To fix VicPol, they need to start at the top and address the behaviours of the senior executive who have been subject to rumour and allegations of impropriety over recent years. Good leaders are rarely subject to an adverse rumour.

The CAA fully supports the function and responsibility of VicPol to provide a workplace that respects all and deplores any activities that are unfairly negative towards any person within, or outside the organisation based on gender, ethnicity etc. Deliberate sexual harassment is particularly repugnant.

The weight of this research by the Productivity Commission on gender representation fails to acknowledge that we are dealing with people and not mathematical equations.

It may not have occurred to those responsible for this data that many women are just not attracted to Policing.

Irrespective what backroom bureaucrats may think, policing as a career involves the prospect of getting regularly abused, belted or shot at, dealing with deceased persons, attending horrific incidents, facing violent demonstrators, and frenetic victims and is something the bureaucrats would not have the first clue about. Working Night Shifts and working weekends, dealing daily with the dregs of society is not an appealing prospect for many females, and for that matter, some men.
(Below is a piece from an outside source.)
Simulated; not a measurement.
{"formula": "CrMnAs", "space_group": "P-62m", "property": "relaxed structure and formation energy", "method": {"name": "r²SCAN", "program": "dft", "known_error": "On magnetic metals in our tests, it missed measured formation enthalpies by 0.08 eV per atom and volumes by 2% on average. Its competing phases and elements may have used any of our builds. Put on one zero, their energies agreed within 0.13 meV per atom in nine of ten, but about one magnetic run in fifty ended in another state."}, "notes": ["A learned potential took the relaxation's first steps, and DFT finished it. No distortion of lower symmetry was looked for, except any that an order of spins or orbitals brings, so the crystal may be unstable against one.", "The hull is built from a list of measured and predicted phases of these elements, in the same method. Most of those were relaxed by a learned potential and then loosely by DFT, which in a few left the potential's cell as it was.", "In our tests the cohesive energies of 22 transition metals missed by 0.4 eV per atom on average, and a compound carries its elements' errors in proportion.", "The states at the Fermi level are averaged over about 0.1 eV.", "A label such as As1 counts that element's sites, in the structure's order.", "r²SCAN puts the magnetic metals Cr, Fe and Co too low in energy beside many of their compounds, so one that has been made can seem unstable, most of all where that element is among its competing phases. In our tests, the formation energies of CoSb, Co₂P, Zr₂Co, HfCo₂, FeGe, FeSi and Cr₃Si lay about 0.1 to 0.2 eV per atom above measured ones, but those of Pt's alloys with Cr or Fe (CrPt₃, FePt, FePt₃ and Fe₃Pt) lay about as far below.", "r²SCAN can give a metal moments that are too large, or that the real one lacks, and can choose the wrong order.", "r²SCAN's large moments on Cr or Mn made several metals' volumes over 5% too large in our tests."], "values": {"formation_energy_eV_per_atom": -0.295, "energy_above_hull_meV_per_atom": 34, "cohesive_energy_eV_per_atom": 3.49, "band_gap_eV": 0.0, "states_at_fermi_level_per_eV_per_atom": 0.22, "unenhanced_sommerfeld_coefficient_mJ_per_K2_per_mol_of_atoms": 0.52, "density_g_per_cm3": 6.37, "volume_Å3_per_atom": 15.81, "magnetic_order": "ferrimagnetic", "kind_of_order_is_decided_in_this_method": true, "net_moment_μB_per_formula_unit": 0.05, "dimensions_of_bonding": 3, "is_polar": false, "nearest_neighbours_Å": {"Mn–As": 2.47, "Cr–As": 2.59}, "neighbours": {"Cr": "5 As (1 at 2.59 and 4 at 2.77 Å) and 6 Mn at 2.97 Å", "Mn": "4 As (2 at 2.47 and 2 at 2.55 Å), 2 Mn at 2.95 Å and 6 Cr at 2.97 Å [MnAs₄ tetrahedron, angles 96 to 115°]", "As1": "6 Mn at 2.55 Å and 3 Cr at 2.59 Å [AsMn₆Cr₃ tricapped trigonal prism]", "As2": "3 Mn at 2.47 Å and 6 Cr at 2.77 Å"}, "shortest_distances_of_other_pairs_Å": {"Cr–Cr": 3.5}, "lowest_mixture_of_other_formulas": [{"formula": "Mn3As2", "space_group": "Ibam", "share_of_atoms": 0.556, "formation_energy_eV_per_atom": -0.43, "structure_is_from": "our own calculations"}, {"formula": "CrAs", "space_group": "P6_3/mmc", "share_of_atoms": 0.222, "formation_energy_eV_per_atom": -0.404, "structure_is_from": "the Materials Project"}, {"formula": "Cr", "share_of_atoms": 0.222}], "energy_above_that_mixture_meV_per_atom": 34}, "structure": {"cell": {"a": 6.574, "c": 3.801}, "sites": [["Cr", "3f", 0.394, 0, 0], ["Mn", "3g", 0.7412, 0, 0.5], ["As", "1a", 0, 0, 0], ["As", "2d", "1/3", "2/3", 0.5]], "relaxed_in": "r²SCAN", "before_relaxation": {"source": "a guess, made by putting other elements into another crystal's structure, and relaxing or resizing it with learned potentials", "space_group": "P-62m", "cell": {"a": 6.541, "c": 3.769}, "sites": [["Cr", "3f", 0.4032, 0, 0], ["Mn", "3g", 0.7482, 0, 0.5], ["As", "1a", 0, 0, 0], ["As", "2d", "1/3", "2/3", 0.5]]}}, "notes_on_the_results": {"notes": ["Through its 5 As, Cr shares edges with 6 Cr and 6 Mn, and corners with 10 Cr (Cr–As–Cr 120 to 137°) and 6 Mn. Through its 4 As, Mn shares edges with 6 Cr and 2 Mn, and corners with 6 Cr and 10 Mn (Mn–As–Mn 96 to 141°).", "The formation energy is relative to antiferromagnetic bcc Cr, antiferromagnetic δ-Mn (lower in r²SCAN than its usual form) and black As (not its usual form).", "Another structure of this formula, one from the Materials Project in space group P4/nmm, lies 6 meV per atom below the crystal. That structure has a formation energy of −0.301 eV per atom and 15.6 Å³ per atom, and is listed with 6 atoms in its primitive cell. On its own mesh of k-points, that structure's gap is zero in r²SCAN (a full calculation may find another magnetic order, and a gap that differs by about 1 eV).", "The relaxed crystal is itself among the listed phases, one built by analogy with a form of CrNiAs.", "Its electrons could fill whole bands, but these overlap the next by at least 1.09 eV."]}, "run_times": {"relaxation_and_ground_state": ["The learned potential PET-OMat, first guess at the structure, which DFT may not use (9 atoms): 13 s on 4 vCPUs (AMD EPYC).", "r²SCAN single point, 18 runs (9 atoms, spin-polarised): from 7 s (112 k-points) to 53 s (896 k-points) on 4 vCPUs, summing to 8.5 min.", "r²SCAN single point, 8 runs (spin-polarised, light settings): from 6 s (18 atoms, 180 k-points) to 36 s (18 atoms, 198 k-points) on 16 vCPUs, summing to 2.6 min.", "r²SCAN relaxation, 5 runs (9 atoms, spin-polarised): from 10 s (396 k-points, 6 steps) to 38 s (396 k-points, 7 steps) on 16 vCPUs, summing to 2.0 min.", "r²SCAN single point with band energies (9 atoms, 832 k-points, bands at 144 k-points, spin-polarised): 22 s on 16 vCPUs (Intel Xeon).", "Together these used 1.9 vCPU-hours."]}}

The same phenomena that cause the gender imbalances in Policing are replicated in Teaching, Nursing and other caring professions, not to mention Politics, and for that matter, the vast majority of professions in the community.
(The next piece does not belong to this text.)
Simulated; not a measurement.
{"formula": "Rb2BaV3F12", "space_group": "C2/m", "property": "magnetic ground state among collinear orders", "method": {"name": "r²SCAN+U (U = 1 eV on V)", "program": "dft", "known_error": "On oxides and halides with a U in our tests, it told rightly whether a magnet has a net moment or is an antiferromagnet in 158 of 184, missed measured ordered moments by 0.3 μB on average, and gave an order to 10 of 11 that really have none. Its competing phases and elements may have used any of our builds. Put on one zero, their energies agreed within 0.13 meV per atom in nine of ten, but about one magnetic run in fifty ended in another state."}, "notes": ["The moments are spins alone, and a site's is that within a sphere whose radius is about 0.4 of its atom's shortest bond.", "A label such as V2 counts that element's sites, in the structure's order.", "The polarisation is averaged over about 0.1 eV.", "With a U, an order of the d orbitals can distort a crystal far more than it really does."], "caution": "Some of these results are doubtful; see the notes after them.", "structure": {"cell": {"a": 13.055, "b": 7.503, "c": 7.167, "beta": 123.06}, "sites": [["Rb", "4i", 0.3608, 0, 0.15], ["Ba", "2a", 0, 0, 0], ["V", "2c", 0, 0, 0.5], ["V", "4f", 0.25, 0.25, 0.5], ["F", "4i", 0.128, 0, 0.8013], ["F", "4i", 0.3042, 0, 0.5265], ["F", "8j", 0.0775, 0.183, 0.4188], ["F", "8j", 0.1796, 0.2351, 0.1764]], "relaxed_in": "r²SCAN+U (U = 1 eV on V)", "starting_structure": "a calculated one from the Alexandria database"}, "values": {"magnetic_order": "ferromagnetic", "kind_of_order_is_decided_in_this_method": false, "net_moment_μB_per_formula_unit": 7.0, "magnetisation_T": 0.28, "site_moments_μB": {"V2": 1.9, "V1": 1.51}, "spin_polarisation_at_fermi_level_percent": 100, "whole_band_gap_of_the_insulating_spin_eV": 6.32, "list_of_orders_from_another_structure_or_filling": [{"order": "parallel spins", "energy_meV_per_magnetic_atom": 0}, {"order": "spins opposed in none of the V–V pairs at 3.79 Å and all at 6.26 Å", "energy_meV_per_magnetic_atom": 0.2}, {"order": "spins opposed in 1/3 of the V–V pairs at 3.79 Å and 1/3 at 6.26 Å", "energy_meV_per_magnetic_atom": 8.8}, {"order": "spins opposed in 1/3 of the V–V pairs at 3.79 Å and 1/6 at 6.26 Å", "energy_meV_per_magnetic_atom": 8.8}]}, "ground_state": {"method": "r²SCAN+U", "program": "dft", "energy_above_hull_meV_per_atom": 21}, "notes_on_the_results": {"notes": ["By their coarse meshes of k-points, the list's energies can be several meV off.", "The runs in the list of orders had another structure, spin state or filling of the orbitals than the ground state, so their energies don't measure the coupling of its spins.", "The crystal's relaxation moved far from the starting structure.", "The crystal's relaxation began in space group R-3m with 18 atoms in the primitive cell, and didn't keep that symmetry.", "The magnetic order is undecided, since the lowest states are too close to rank with confidence. One of them has opposed spins and no net moment, and the values are for another. The pairs that F bridges at over 140° are V–F–V at 3.75 Å (143°).", "This is the lowest state found from nine collinear starts. The list's distances and energies, per V, are from rougher runs with fewer k-points, on the structure to which parallel spins first relaxed. With the two compared states relaxed and with the full k-points, the best other state of short period (spins opposed in 2/3 of the pairs at 3.79 Å and 2/3 at 6.26 Å) lies 0.5 meV per V higher. An order that turns over less often, as with two layers up and two down, or unevenly, as with one spin in four, lies closer to parallel spins, at +0.2 meV per V with the full k-points, but isn't counted as the best other state. The list leaves out further states, from +18.2 up.", "Parallel spins gain 27 meV per V by a distortion that changes the crystal's symmetry, to which an opposed order led, and the comparison allows for that.", "The electrons with a U may settle in several states, and this is the lowest that a search found in this cell. The orbitals with a U have less symmetry than the starting structure, and the atoms were free to follow.", "The ground state's Fermi level lies about 0.3 eV above a gap of about 0.6 eV, with 1 electron between them for every 18 atoms, and about 0.3 eV below a gap of about 1.1 eV, with 2 holes between them for every 18 atoms. It is a half-metal, with its gap in the minority spin.", "The crystal comes out as a metal with its U, which suits insulators: a U favours moments, and an order of charges or orbitals that would open a gap can be missed."]}}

Victoria Police is the largest in Australia has 32.4% female while as a percentage of the overall number it is 1.2% lower than the national average however actual numbers of female employees may show Victoria actually employs more females than every other Police force. It is time for the critics to get off VicPol’s case on this issue.

Next step will be a push for conscription to meet quotas because that is the only way the numbers to satisfy the critics will be achieved as evident in every other Police force in Australia.

Making an Albatross out of equality will have unintended consequences.